Woodrow Wilson resumed the totalitarian attacks on free speech that Adams and Lincoln had pioneered with the Espionage Act of 1917 and the Sedition Act of 1918. These laws literally criminalized opposition to going to war in Europe, as Woods and Gutzman explain. In addition, the creepy-sounding "Committee on Public Information" portrayed Germans "as subhuman savages"; and sauerkraut even became known as "liberty cabbage," an early precedent for the moronic "freedom fries" language adopted by the Bush administration after its invasion of Iraq in 2003 when the French government refused to participate.

During the Lincoln administration roving gangs of Republican Party thugs destroyed printing presses, intimidated Democratic voters in the Northern states, and generally behaved like twentieth-century brownshirts.
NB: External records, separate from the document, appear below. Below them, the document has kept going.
{"formula": "TaSiP", "case": "slab model of the (100) surface, about 8 Å thick, orientation given in the ordered crystal's axes, with tungsten in place of the outermost tantalum", "xc": "GGA-PBEsol", "vacuum work function [eV]": 4.83}
{"formula": "(110) Heusler VCo2Ga surface", "case": "4.0 Å thick layer", "xc": "r²SCAN", "remark": "doubtful", "vacuum work function [eV]": 4.63}
{"formula": "(110) ScPdAuZn surface", "sg": "F-43m, no. 216", "case": "11.3 Å thick layer", "xc": "HISS+SOC", "vacuum work function [eV]": 4.04}
{"formula": "(110) Zr4CN3 surface", "sg": "P4/mmm, no. 123", "case": "6.9 Å thick layer", "xc": "r2SCAN+D3(BJ)", "vacuum work function [eV]": 2.33}
{"formula": "(001) InSn2 surface", "sg": "I4/mmm, no. 139", "case": "7.4 Å thick layer", "xc": "r2SCAN+rVV10+SOC", "vacuum work function [eV]": 4.10}
{"formula": "Au2SnSb", "sg": "R-3m", "case": "(10-10) surface, 11.7 Å film", "xc": "HSE", "vacuum work function [eV]": 4.56}
{"formula": "YbPdZn", "case": "slab model of the (001) surface, thickness ≈ 8 Å, Y substituted for the outermost Yb", "xc": "r²SCAN", "vacuum work function [eV]": 3.04}
{"formula": "(11-20) Ru2CoNi3 surface", "sg": "P3m1, no. 156", "case": "6.5 Å thick layer", "xc": "r²SCAN", "remark": "doubtful", "vacuum work function [eV]": 4.40}
{"formula": "Zr3Sn", "sg": "Pm-3m", "case": "(111) surface, 12.7 Å film", "xc": "r2SCAN+SOC", "vacuum work function [eV]": 4.07}
{"formula": "Zr2TiSe6", "case": "neutral selenium vacancy in a sheet, 36 atoms per supercell", "xc": "DFT-LDA", "remark": "doubtful", "vacuum work function [eV]": 5.32}
{"formula": "(110) ScAuZnIn surface", "sg": "F-43m, no. 216", "case": "7.0 Å thick layer", "xc": "r2SCAN+SOC", "vacuum work function [eV]": 4.24}
{"formula": "(100) NiAl2 surface", "sg": "I4/mmm, no. 139", "case": "6.0 Å thick layer", "xc": "HSE", "vacuum work function [eV]": 4.44}
{"formula": "(110) Nb5W3 surface", "sg": "P4/mmm, no. 123", "case": "11.4 Å thick layer", "xc": "r²SCAN", "vacuum work function [eV]": 4.62}
{"formula": "TaTe2", "case": "2D sheet", "xc": "r2SCAN+D3(BJ)-ATM", "vacuum work function [eV]": 5.00}
{"formula": "HfZrGe2", "sg": "Pmc21", "case": "(010) surface, 16.0 Å film", "xc": "r2SCAN+D3(BJ)", "vacuum work function [eV]": 3.82}
{"formula": "(110) Ti2FeIr surface", "sg": "P4/mmm, no. 123", "case": "4.2 Å thick layer", "xc": "GGA-PBEsol", "vacuum work function [eV]": 4.39}
{"formula": "(11-20) Ti2V2C3N surface", "sg": "R-3m, no. 166", "case": "5.9 Å thick layer", "xc": "r²SCAN", "vacuum work function [eV]": 3.98}
{"formula": "LaYPd2In4", "sg": "Amm2", "case": "(010) surface, 11.4 Å film", "xc": "HSE", "vacuum work function [eV]": 3.85}
{"formula": "CaNiIn2", "case": "slab model of the (001) surface, thickness ≈ 8 Å, Sn substituted for the outermost In", "xc": "GGA-PBEsol", "vacuum work function [eV]": 4.19}
{"formula": "(010) Mg2Y3Au3In surface", "sg": "Amm2, no. 38", "case": "6.5 Å thick layer", "xc": "r²SCAN", "vacuum work function [eV]": 3.30}
{"formula": "(110) Ti4Fe5Ga surface", "sg": "P4/mmm, no. 123", "case": "6.2 Å thick layer", "xc": "r2SCAN+rVV10", "remark": "doubtful", "vacuum work function [eV]": 4.60}
{"formula": "SrMg3La2", "sg": "P4/mmm", "case": "(110) surface, 5.6 Å film", "xc": "v2-sregTM", "vacuum work function [eV]": 3.21}
{"formula": "HfTi2VO8", "case": "slab model of the (001) surface, about 10 Å thick, orientation given in the ordered crystal's axes, with selenium in place of the outermost oxygen", "xc": "HISS", "remark": "doubtful: this k-mesh is coarse for a metal", "vacuum work function [eV]": 6.16}
{"formula": "(010) Pt6AuCu5 surface", "sg": "Immm, no. 71", "case": "10.9 Å thick layer", "xc": "r²SCAN", "vacuum work function [eV]": 5.35}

Woods and Gutzman write of how the exact same thuggish behavior was an integral part of the Wilson administration. A Christian minister was sentenced to 15 years for distributing a pamphlet to five people explaining that Jesus Christ was a pacifist (reminiscent of how Congressman Ron Paul was loudly booed by an audience of "evangelicals" when he reminded them in 2008 that Jesus was known as The Prince of Peace). Men were tarred and feathered for not spending enough of their income on "Liberty bonds" that helped fund the war; German language Bibles were burned; and the producers of a movie about the American Revolution that portrayed America’s "ally" Great Britain in an unflattering light were sentenced to ten years in prison.

By the 1950s American presidents clearly thought of themselves as dictators who were not constrained one iota by the Constitution. Consequently, Harry Truman felt justified in having the government seize and operate the steel mills so that he could better prosecute the undeclared war in Korea. Truman insisted that he had absolute, dictatorial power to "do whatever is for the best of the country." Constitution schmonstitution. The Supreme Court eventually ruled against this particular act of theft, but it had little effect in deterring future dictatorial behavior. Today, American presidents think of themselves not just as unrestrained dictators but as emperors of the world.

Woods and Gutzman provide a scholarly analysis of why Brown vs. Board of Education was unconstitutional. The Supreme Court "set itself above the Constitution" for what the majority believed was a good cause. Constitution schmonstitution.

There is no constitutional authority for the myriad pork-barrel spending projects that Congress funds year in and year out with tax dollars, but so what? Woods and Gutzman describe the evolution of this particular power grab, from the time when the "father of the Constitution," James Madison, vetoed an "internal improvements" bill as unconstitutional to today’s anything-goes mentality in Washington, D.C.

Then there is the theft of privately-held gold by FDR. The Supreme Court never even bothered to comment on this grossly unconstitutional act of thievery. Nor is there any constitutional basis for the government’s ban on prayer in public schools or military conscription. Not to mention the dictatorial implications of presidential "executive orders." Teddy Roosevelt receives special mention with regard to this latter authoritarian tool. He issued 1,006 executive orders compared to 51 and 71 for his two predecessors, write Woods and Gutzman. The "Bush Revolution," discussed in chapter 12, proves that modern American presidents and their advisors have nothing but absolute contempt for the Constitution.

Upon reading Who Killed the Constitution? the Jeffersonian wing of the founding fathers, were they alive today, would be reaching for their swords, preparing for another revolution. The Hamiltonians, on the other hand, would be popping champagne corks, high five-ing each other, and smiling very broadly. Calhoun would be deeply saddened that his dire predictions about the fate of an American democracy that is stripped of its Jeffersonian, states’ rights moorings have all come true in spades.